The Senate on Wednesday forged ahead with a bill to fund the Department of Homeland Security, while House Republicans were at odds over a plan to strip out provisions rolling back President Barack Obama’s executive actions on immigration.
With the DHS budget set to expire Friday, the bill advanced in the Senate on a 98-2 procedural vote after Democratic leaders abandoned a vow not to support it unless they had assurances that it could pass the House of Representatives. Final Senate passage of the bill could come as early as Thursday.
“It’s an important step to be able to send the House of Representatives a bill that funds the Department of Homeland Security,” Senate Minority Leader Harry Reid, D-Nev., told reporters.
But the fate of DHS funding remained unclear Wednesday in the House. Speaker John Boehner, R-Ohio, was mum on how his chamber will address McConnell’s plan.
“I’m waiting for the Senate to pass a bill,” Boehner told reporters after the meeting. “I don’t know what the Senate is capable of passing. And until I see what they’re going to pass, no decision has been made on the House side.”
Senate Democrats ended a filibuster of the bill after Senate Majority Leader Mitch McConnell, R-Ky., unveiled a two-stage plan to allow a vote on a homeland security bill without the immigration provisions and a separate vote on a measure that would halt Obama’s 2014 executive action to defer the deportation of millions of immigrants living in the country illegally.
While some House Republicans favor a vote on a clean DHS bill, others view McConnell’s plan as surrendering to Obama’s immigration moves, which they believe are unconstitutional.
An evening after some Senate Republicans criticized McConnell’s plan, only Republican Sens. Jeff Sessions of Alabama and James Inhofe of Oklahoma voted “no” on the procedural vote.
If Congress fails to approve spending for DHS by Friday, the agency that helps secure the nation’s airports, coastline, U.S. borders and government leaders faces a partial shutdown. Some 30,000 employees would be furloughed. But most of the department’s operations would continue functioning with workers who would not be paid.
“We’re going to do everything we can to make sure it passes by an overwhelming vote,” Reid said.
The Obama administration Wednesday continued its call for a DHS bill minus immigration restrictions. Hoping to keep the pressure on Congress, Obama traveled to Miami for a nationally televised town hall meeting on immigration.
Obama told the town hall audience, “What we said to Republicans is, ‘Instead of trying to hold hostage funding for the Department of Homeland Security, which is so important for our national security, fund that and let’s get on with passing comprehensive immigration reform.’”

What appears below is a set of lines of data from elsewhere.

Calculated properties

* CaAl2C2 (P2/m, #10): PBE shortest distance between two atoms 1.924 Å
* GeCSi14 (Pm, #6): PBE energy of formation 0.10 eV/atom
* Mg3Cd, (111)-oriented film, with a thickness of about 13 Å: RPBE density of states within about 0.2 eV of the Fermi level 0.432 states/eV per atom
* RhNiPb4 (I422, #97): PET-OMat-S (machine-learned potential) shear modulus (Hill average) 20.99 GPa, Young's modulus (Hill average) 57.19 GPa, elastic constant C11 102.9 GPa, elastic constant C12 53.62 GPa, elastic constant C13 50.79 GPa, elastic constant C33 105.9 GPa
* CdZnS2 (P-4m2, #115), neutral zinc-on-cadmium antisite, relative to the pure elements, supercell of 32 atoms: PET-OMat-S (machine-learned potential) defect formation energy -0.31 eV
* WPb2 (0001) (P6_222, #180), 7.6-Å-thick slab: LDA (remark: doubtful: it includes the strain energy of another functional's geometry) surface energy 0.99 J/m2
* reidite (zirconium(IV) silicate) (I4_1/a, #88), (001) slab, 5.3-Å-thick slab: LDA ionization energy 7.69 eV
* SnSSe (C2/m, #12), 2D slab, number of layers: 1: CHGNet 0.3.0+D3(BJ) (machine-learned potential) cleavage energy 0.39 J/m2
* K5NaSb2O8 (P2, #3): PBEsol lattice constant a 5.651 Å, lattice constant b 7.426 Å, lattice constant c 6.303 Å, β of the conventional cell 105.3 °
* Ti2PtAu (P4/mmm): PBEsol (remark: doubtful) mean Fermi velocity 3.269 10⁵ m/s
* CaZnO2 (R-3m, #166): BLYP+D3 calculated smallest direct gap 2.513 eV
* hexagonal tungstia (11-20) (P6/mmm, #191), 5.0-Å-thick slab: MACE-MPA-0 (machine-learned potential) surface energy 1.50 J/m2
* InGaAl2P4 (P-42m), neutral In vacancy, 32-atom cell, from the pure elements: PBE defect formation energy 4.15 eV
* Ge2SbGaTe5 (P3m1, #156), neutral vacancy on the antimony sublattice, 36-atom simulation cell: LDA (remark: doubtful) density of states within about 0.4 eV of the Fermi level 0.424 states/eV per atom
* C (Fd-3m), (110) surface, 13.8 Å film, hydrogen-capped: r2SCAN calculated band gap 2.41 eV; vs experimental value: bulk C (diamond, Fd-3m): band gap = 5.4 eV (300 K)
* CuAlNCl (P3m1): PBE calculated smallest direct gap 1.972 eV
* nickel (001), 3.5-Å-thick slab: PBEsol work function 5.15 eV; vs experimental value: work function = 5.22 eV ((001) face)
* La3AgSiS7 (P6_3, #173), substitutional phosphorus impurity at the sulfur site (site 1 of 3), dopant: P, 3.57%: PBE lattice constant a 10.48 Å, lattice constant c 5.856 Å, mean distance from the doped site to its nearest neighbour 2.183 Å, change in volume per atom 0.216 %
* BiSbTe3 (R3m, #160), 2D slab, 3 layers thick: PBE+D3(BJ) (remark: doubtful) electron affinity 4.45 eV
* FeCu5PtNi (Amm2, #38): r2SCAN mean distance from Cu to its 12 nearest neighbours 2.576 Å
* Y3In2Al2GaN8 (Cm, #8), neutral vacancy on the nitrogen sublattice (next to 2 Al, 1 Ga and 3 Y), 32-atom simulation cell: r2SCAN calculated widest gap near the Fermi level 0.800 eV, calculated gap between filled and empty levels 0.000 eV
* PdNi5Al6 (C2/m, #12): LDA density of states within about 0.4 eV of the Fermi level 0.401 states/eV per atom
* CuAl4 (001) (C2/m, #12), 11.9-Å-thick slab: PBE+D3 density of states within about 0.2 eV of the Fermi level 0.395 states/eV per atom
* B20 cobalt monogermanide (P2_13, #198): WC (remark: doubtful: it includes the strain energy of another functional's geometry) energy of formation -0.28 eV/atom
First-principles data

Pd (palladium) [Fm-3m, no. 225], interstitial S diffusion
functional: PBEsol on rescaled r2SCAN geometries
remark: not checked against measurements; run without spin, though r2SCAN would give the crystal moments
3D migration energy barrier Em without zero-point correction: 1.27 eV
3D diffusion barrier with r2SCAN zero-point correction: 1.25 eV

Ti2AlC [P63/mmc, no. 194], interstitial H diffusion
functional: RPBE on rescaled r2SCAN geometries
remark: not checked against measurements
3D migration energy barrier Em without zero-point correction: 1.85 eV
3D diffusion barrier with r2SCAN zero-point correction: 1.90 eV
Simulation summary

Task: estimate the r2SCAN+rVV10 result for ScAl$_{2}$N$_{3}$ (P6$_{3}$mc).
Answer: calculated largest eigenvalue gap in the neighborhood of the Fermi level 3.575 eV and calculated energy of the lowest unoccupied state relative to the highest occupied state 3.575 eV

He added that “if Mr. McConnell . . . and the speaker of the House, John Boehner, want to have a vote over whether what I’m doing is legal or not they can have that vote. I will veto that vote because I’m absolutely confident it’s the right thing we do.”
Earlier, White House Press Secretary Josh Earnest said, “There seems to be a majority in both houses who are for funding the Department of Homeland Security, so it is up to the speaker and the majority leader to get together and figure it out.”

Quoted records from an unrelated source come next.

formula	space group	system	theory	remark	result
V₃S₄	C2/m, monoclinic	at T = 600 K	r2SCAN	-	a-axis phonon thermal conductivity κph 5.2 W/(m·K); κph ∥ b 6.0 W/(m·K); κL,c 5.4 W/(m·K)
Sr2VO4	P21/c	-	r2SCAN+U	-	square root of the per-axis mean-square displacement (MSD) of Sr at 298 K 0.089 Å; square root of the per-axis mean-square displacement (MSD) of V at 298 K 0.074 Å; square root of the per-axis mean-square displacement (MSD) of O at 298 K 0.106 Å
2H-CuScO₂	P6₃/mmc, hexagonal	-	r2SCAN	-	sum of the elastic compliance constants s11 and s12 at 0 K 4.23 1/TPa; elastic compliance S13 at 0 K -1.13 1/TPa; elastic compliance S33 at 0 K 3.19 1/TPa
InAl₂N₃	Cc, monoclinic	p-type conduction	HSE06 + spin-orbit coupling	-	thermopower S with 1e+18 carriers/cm³ at 600 K 746 uV/K; thermopower S with 1e+19 carriers/cm³ at 600 K 548 uV/K; thermopower S with 1e+20 carriers/cm³ at 600 K 351 uV/K; thermopower S with 1e+21 carriers/cm³ at 600 K 166 uV/K
CaMg₂Au	Cmcm, orthorhombic	-	r2SCAN	-	square root of the per-axis mean-square displacement (MSD) of Ca at 0 K 0.057 Å; square root of the per-axis mean-square displacement (MSD) of Mg at 0 K 0.062 Å; square root of the per-axis mean-square displacement (MSD) of Au at 0 K 0.037 Å
beta-BaZr(PO₄)₂	-	p-type conduction	r2SCAN + spin-orbit coupling	The holes are so heavy that they may hop rather than move in bands, which the calculation assumes	thermopower S with 1e+18 carriers/cm³ at 900 K 899 uV/K; thermopower S with 1e+19 carriers/cm³ at 900 K 701 uV/K; thermopower S with 1e+20 carriers/cm³ at 900 K 502 uV/K; thermopower S with 1e+21 carriers/cm³ at 900 K 304 uV/K
BaYCuFeO5	P4mm	at 600 K	r2SCAN+U	-	lattice thermal conductivity 2.6 W/(m·K); kL (no isotope scattering) 2.6 W/(m·K); κL at 100 nm grain size 2.2 W/(m·K); lattice thermal diffusivity αL 0.84 mm²/s; constant-volume heat capacity 3.05 MJ/(m³ K); heat-capacity-weighted anharmonic phonon linewidth as a percentage of frequency 6.7
CaMgP2O7	P-1	at 300 K	r2SCAN	-	50% thermal conductivity accumulation frequency at 100 nm grain size 107 cm^-1; 90% thermal conductivity accumulation frequency at 100 nm grain size 319 cm^-1
CaLaCrSnO₆	Pc, monoclinic	-	r2SCAN+U and HSE06	-	largest squared electromechanical coupling factor for thickness-shear vibration 0.1 %; max. e31,f (clamped film) 0.20 C m⁻²; (e31,f²/ε)_max 0.26 GPa
Ca₂HfMoO₆	P2₁/c, monoclinic	-	r2SCAN+U	-	highest lattice vibrational frequency 792 cm^-1; centroid of the phonon DOS 331 cm^-1; TD derived from the average phonon frequency 635 K; max. phononic bandgap width 71 cm^-1; vibrational energy at 0 K 61.5 meV atom⁻¹; specific heat at constant volume at 298 K 0.439 J g⁻¹ K⁻¹
Mg₃Se₂S	Immm, orthorhombic	-	HSE06	-	electronic dielectric constant 5.56; n 2.36; optical birefringence 0.004; reflectivity below the band gap 0.164; electronic polarizability volume 16.9 Å³ per formula unit
FeTaTe₃	P2₁/m, monoclinic	at T = 300 K	r2SCAN+rVV10	-	v_median of heat carriers along the axis of smallest κ 0.91 km s⁻¹; median relaxation time τ of the heat carriers in the most thermally resistive direction 79 ps
SrMg₃SiN₄	I4₁/a, tetragonal	-	r2SCAN	without LO-TO splitting	highest-frequency Γ mode without LO–TO splitting 847 cm^-1
MgNi4O8	R-3m	-	r2SCAN+U	-	first moment of the normalized magnesium partial phonon density of states 357 cm^-1; first moment of the normalized nickel partial phonon density of states 338 cm^-1; first moment of the normalized oxygen partial phonon density of states 510 cm^-1
Sc6MoO12	R-3	-	r2SCAN	-	rms displacement of Sc along c at 298 K 0.069 Å; root-mean-square displacement of scandium perpendicular to the c axis at 298 K 0.074 Å; rms displacement of Mo along c at 298 K 0.058 Å; root-mean-square displacement of molybdenum perpendicular to the c axis at 298 K 0.058 Å; rms displacement of O along c at 298 K 0.076 Å; root-mean-square displacement of oxygen perpendicular to the c axis at 298 K 0.083 Å
BaAgAuGeSe₄	C2, monoclinic	-	r2SCAN+rVV10	-	E_f -0.8 eV/atom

Boehner told House Republicans during a closed-door caucus meeting Wednesday that he hadn’t spoken with McConnell for two weeks, according to lawmakers who were in the room.
Several rank-and-file Republicans left the session upset about McConnell’s plan and frustrated over what they perceived as no direction from Boehner on what he intends to do in the closing days to the DHS deadline.

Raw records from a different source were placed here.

Calculated properties

- rhombohedral In₂PAs (R3m), cadmium substituting for indium (next to 1 As and 3 P), 1 in 14: PBE (remark: doubtful) unit-cell parameter c 21.06 Å, volumetric strain based on volume per atom -0.731 %
- monoclinic NiWO₄: LDA (remark: doubtful) unit-cell parameter c 4.839 Å, average nearest-neighbor distance 1.858 Å, smallest interatomic separation 1.795 Å [expt.: a = 4.599, c = 4.907 Å (monoclinic wolframite, diffraction, on the paper's own axes)]
- trigonal Cd₆S₃SeTe₂ (P3m1), indium substituting for cadmium (site 6 of 6), 1 in 18: PBEsol (remark: doubtful) unit-cell parameter c 21.15 Å, average distance from the dopant site to its 4 nearest neighbors 2.620 Å
- Ta8N5 (P4/mmm), Sb substituting for Ta (site 4 of 4), 12.5% Sb: PBEsol unit-cell parameter c 8.944 Å, average distance from the dopant site to its 4 nearest neighbors 2.238 Å, volumetric strain based on volume per atom 3.792 %
- tetragonal GaBi (P4/nmm), cadmium substituting for gallium, 25% Cd: PBE (remark: doubtful) unit-cell parameter c 5.171 Å
- orthorhombic Ga₂AlAs₃ (Imm2), tin substituting for arsenic (next to 1 Al and 3 Ga), under +0.75% of biaxial strain in the (001) plane, 1 in 15: PBEsol (remark: doubtful) unit-cell parameter c 5.688 Å
- Ir3Co8Ni3 (P3m1), Fe substituting for Co (site 2 of 8), 12.5% Fe: PBE (remark: doubtful) unit-cell parameter c 28.72 Å
- Na2ZnTaO4 (P-6m2): r²SCAN (remark: doubtful) unit-cell parameter c 10.25 Å
- trigonal CsKGeF₆ (P3m1): PBEsol (remark: doubtful) unit-cell parameter c 5.224 Å, average nearest-neighbor distance around Cs (CN = 12) 3.137 Å
- rhombohedral TlAl (R3̄m): PBEsol (remark: doubtful) unit-cell parameter c 15.09 Å
- monoclinic TeSe₅ (C2): PBE (remark: doubtful) unit-cell parameter c 7.836 Å
- ice VIII (H2O) (I41/amd), N substituting for O, 25% N: PBE+D3(BJ) unit-cell parameter c 7.128 Å, average distance from the dopant site to its 2 nearest neighbors 1.040 Å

Simulation summary

We ran r²SCAN+rVV10 on C10H18N2O7Zn in P-1, #2 and found that its energy above hull is 93 meV/atom, its cohesive energy is 4.54 eV/atom and its density is 1.73 g/cm³.
We ran DFT-r2SCAN on PtAu in Cmmm, #65 and found that its states at the Fermi level is 0.53 per eV per atom.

Calculated properties

Q: What does r2SCAN+SOC give for Sn2Pt3CoU4 (space group Amm2) (remark: doubtful: it includes the strain energy of another functional's geometry)?
A: The alloy formation enthalpy from the P4/mbm parent compounds U2Co2Sn and U2Pt2Sn is 11.66 meV per atom.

PdInSb (F-43m) by DFT (r2SCAN) => DOS at EF 0.32 per eV per atom
Cd(BF4)Br (C2/m) by r2SCAN+rVV10 => energy above the hull (EAH) 66 meV per atom, E_coh 4.30 eV/atom, ρ_calc 4.12 g/cm3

Simulation summary

According to PBEsol, BaK₂HfSe₃S (P1, triclinic) has a computed band-gap energy of 2.8 eV.

According to HISS, Mg₂HfTiO₆ (R3, rhombohedral) (-0.75% strain applied along the [0001] axis) has a computed band-gap energy of 6.2 eV.

According to WC, Heusler Rh2CuSn (Fm-3m) has a computed band-gap energy of 0.0 eV.

At the M06-SX level, MgTe (Fm-3m) (+1.5% biaxial strain in the (111) plane) shows a computed band-gap energy of 1.1 eV. As measured, unstrained MgTe (phase not stated) has a band gap of 3.5 eV (approximate value).

At the GW (G₀W₀@r2SCAN) level, SrAgI₂Br (C2, monoclinic) (using the BaAgI₂Br cell parameters) shows a computed band-gap energy of 4.3 eV.

At the CAM-B3LYP level, SrGa₂P₂ (R3̄m, rhombohedral) shows a computed band-gap energy of 3.1 eV.

According to PBEsol, HfPt2Cu (I4/mmm) has a computed band-gap energy of 0.0 eV.

At the LDA level, In2Al3N5 (R3m) (at 10 GPa) shows a computed band-gap energy of 1.1 eV.

At the HSE06 level, Hg4SSe2Te (Cmmm) shows a computed band-gap energy of 0.0 eV.

At the HSE06 level, BaSrMg2Ge2 (P4mm) shows a computed band-gap energy of 0.0 eV.

At the HSE12s level, Zn₄Si₃GeN₈ (P1, triclinic) shows a computed band-gap energy of 4.8 eV.

According to M06-2X, PdSe2Br6 (P-1) (at 3 GPa) has a computed band-gap energy of 4.4 eV.

According to HSE06, CsRb3Sr2Ca2As4 (Fmm2) (at 0.5 GPa) has a computed band-gap energy of 1.8 eV.

According to MS2, Sr₂InRh₃O₈ (R3m, rhombohedral) has a computed band-gap energy of 1.7 eV.

According to LDA, Ga₂Al₃As₅ (I4̄m2, tetragonal) has a computed band-gap energy of 1.3 eV.

At the HSE06 level, zinc blende SnGe (external pressure of 1.5 GPa) (remark: doubtful) shows a computed band-gap energy of 0.2 eV.

According to PBEsol, Sr₂MgZn (P4mm, tetragonal) has a computed band-gap energy of 0.0 eV.

At the HSE06+D3(BJ) level, Sn₂HfS₃Se₃ (P3m1, trigonal) shows a computed band-gap energy of 1.4 eV.

According to WC+SOC, MgCdTe2 (P-4m2) has a computed band-gap energy of 1.0 eV.

According to GW (G₀W₀@r2SCAN), K₂TeBr₆ (I4/m, tetragonal) has a computed band-gap energy of 3.8 eV. As measured, K2TeBr6 (P21/c) has an optical gap of 2.17 eV (optical).

At the r2SCAN0 level, LuBrI₂ (P2₁/m, monoclinic) (under biaxial strain of +0.75% in the (010) plane) shows a computed band-gap energy of 4.4 eV.

According to DSH, SrBeAsH (P3m1, trigonal) has a computed band-gap energy of 2.3 eV.

At the r2SCAN level, InAl2NAs2 (P3m1) (-1.5% biaxial strain in the (0001) plane, other dimensions held) shows a computed band-gap energy of 0.0 eV.

According to AM05, W3VN4 (Pm) has a computed band-gap energy of 0.0 eV.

“The McConnell plan? You mean the Reid plan,” said Rep. Tim Huelskamp, R-Kan. “It’s putting Harry Reid back in charge of the Senate. A real win is to stop the president’s unconstitutional, illegal amnesty and have some language (in the DHS bill). That’s the only way we can define victory.”
Rep. Trent Franks, R-Ariz., said he “couldn’t support a clean DHS without addressing the president’s unconstitutional actions,” but he said he is open to yet-to-be determined options. “This is an environment of chaos,” Franks said. “Stay tuned.”
Rep. Mark Sanford, R-S.C., said what the House will do is “the $94 question.”
“How does the impasse get broken?” he said. “A lot of people would simply like it to go away, they don’t want a showdown. This is a bigger question than a fig-leaf, political cover vote to accompany a clean DHS vote. I’m still in holding out camp.”